Vietnam re-rollers warn of steel supply glut in Asia due to fresh US tariffs
Vietnamese re-rollers are fretting over a 25% import tariff that the United States is set to impose on steel imports, expecting them to reduce the volumes of finished flat products that they can ship there, market sources told Metal Bulletin on Friday March 2.
This could in turn result in a supply glut of flat steel in Asia, they warned.
“Vietnamese re-rollers are growing increasingly worried and thinking about what to do once the 25% tariff is imposed because this could mean the loss of a major market for them,” a Vietnamese re-roller source said.
The top three steel exports from Vietnam to the US are cold-rolled coil, hot-dipped galvanized coil and other metallic-coated coil, according to data from the US Department of Commerce’s enforcement & compliance division.
Export volumes have grown continually in the past five years, increasing especially strongly between 2015 and 2017.
CRC exports increased from 33,199 tonnes in 2015 to 155,619 tonnes in 2017, while HDG shipments increased from 292 tonnes in 2014 to 124,799 tonnes in 2017.
Other metallic-coated flat steel exports increased from 181 tonnes in 2013 to 130,440 tonnes in 2017.
US President Donald Trump said on Thursday that the US would impose an import tariff of 25% on steel imports and that it would “remain for a long time” to protect its domestic steel industry from cheap steel from around the world.
The move follows recommendations made by the Department of Commerce to impose tariffs of 24-53% on steel imports following a Section 232 probe into whether steel imports posed a national security risk to the US.

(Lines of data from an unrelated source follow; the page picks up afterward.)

Simulation summary

Within r2SCAN meta-GGA, Zn₃Ta(0001) [P6₃/mmc, No. 194] (11.1 Å thick film) is found to have an avg. NN distance r_NN of 2.639 Å, a z_max − z_min of the slab's atomic positions of 9.527 Å and a minimum nearest-neighbour distance of 2.596 Å.
Within DFT (PBEsol), a (101) thin film of Zn₃HfMg₂ (~12 Å thick ({310} of the parent cubic lattice), outermost Mg replaced by In) is found to have an avg. NN distance r_NN of 2.792 Å, a height difference Δz between the highest and lowest atoms of 11.37 Å and a distance from a substituted site to the nearest host atom in the film of 2.884 Å.
Within DFT (PBEsol), a (101) film of Mg2Y3Sc (about 14 Å thick ({301} on the underlying tetragonal axes), with In for the outermost Mg) is found to have an avg. NN distance r_NN of 3.220 Å, a height difference Δz between the highest and lowest atoms of 12.43 Å and a distance from a substituted site to the nearest host atom in the film of 3.153 Å.
A 2D slab of TiCl₂ [R3m, No. 160] (number of layers: 2) was studied in r2SCAN+D3(BJ), where its avg. NN distance r_NN equals 2.452 Å, its height difference Δz between the highest and lowest atoms equals 9.413 Å and its mean interlayer spacing ⟨d⟩ equals 6.253 Å.
The (010) surface of ZrTiTe3 [P21/m] (7.6 Å film) was studied in r2SCAN meta-GGA, where its avg. NN distance r_NN equals 2.712 Å, its z_max − z_min of the slab's atomic positions equals 6.777 Å and its minimum nearest-neighbour distance equals 2.578 Å.
ordered Mg₀.₈Zn₀.₂Rh(110) [P4/mmm, No. 123] (6.5 Å thick film) was studied in r2SCAN meta-GGA, where its avg. NN distance r_NN equals 2.605 Å, its z_max − z_min of the slab's atomic positions equals 4.540 Å and its minimum nearest-neighbour distance equals 2.485 Å.
Within HSE06 hybrid DFT, the (101) surface of Rb2TeBr6 [I4/m] (12.4 Å film) is found to have an avg. NN distance r_NN of 2.893 Å, a z_max − z_min of the slab's atomic positions of 9.482 Å and a minimum nearest-neighbour distance of 2.682 Å.
Within r2SCAN meta-GGA, VZr₄CN₄(110) [I4mm, No. 107] (4.5 Å thick film) is found to have an avg. NN distance r_NN of 2.145 Å, a z_max − z_min of the slab's atomic positions of 2.246 Å and a minimum nearest-neighbour distance of 2.041 Å.
AlAg₃(112̄0) [P6̄m2, No. 187] (4.3 Å thick film) was studied in r2SCAN meta-GGA, where its avg. NN distance r_NN equals 2.696 Å, its z_max − z_min of the slab's atomic positions equals 2.871 Å and its minimum nearest-neighbour distance equals 2.648 Å.
Ni₃Ir₈(100) [C2/m, No. 12] (8.1 Å thick film) was studied in r2SCAN meta-GGA, where its avg. NN distance r_NN equals 2.571 Å, its z_max − z_min of the slab's atomic positions equals 7.479 Å and its minimum nearest-neighbour distance equals 2.548 Å.
Within HSE06 hybrid DFT, ordered CdS₀.₅Se₀.₅(110) [I4̄2d, No. 122] (8.4 Å thick film) is found to have an avg. NN distance r_NN of 2.521 Å, a z_max − z_min of the slab's atomic positions of 6.810 Å and a minimum nearest-neighbour distance of 2.467 Å.
AuNiPd₂(101̄0) [R3̄m, No. 166] (4.8 Å thick film) was studied in r2SCAN meta-GGA, where its avg. NN distance r_NN equals 2.521 Å, its z_max − z_min of the slab's atomic positions equals 4.289 Å and its minimum nearest-neighbour distance equals 2.362 Å.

Asia is expected to face a renewed glut of flat steel if US demand truly drops off, especially if Vietnamese demand for Asia-origin substrate falls.
“Once Vietnam reduces its spot demand for HRC, there will be surplus HRC that needs to find sales outlets elsewhere in Asia,” an industry source with close knowledge of the re-rolling market said.
“This would mean more Chinese, South Korean and Japanese HRC being offered by mills and traders, which would exert pressure on prices,” he said.
However, this is also a boon for re-rollers, because premiums for high-quality HRC from Japan and South Korea over lower-quality grades would drop in response to an increase in spot supply.
Japan and South Korea-origin SAE1006 HRC typically commands premiums of about $30-50 per tonne over Chinese and Indian products. Buyers are sometimes willing to fork out extra for if they wish to purchase higher-quality materials.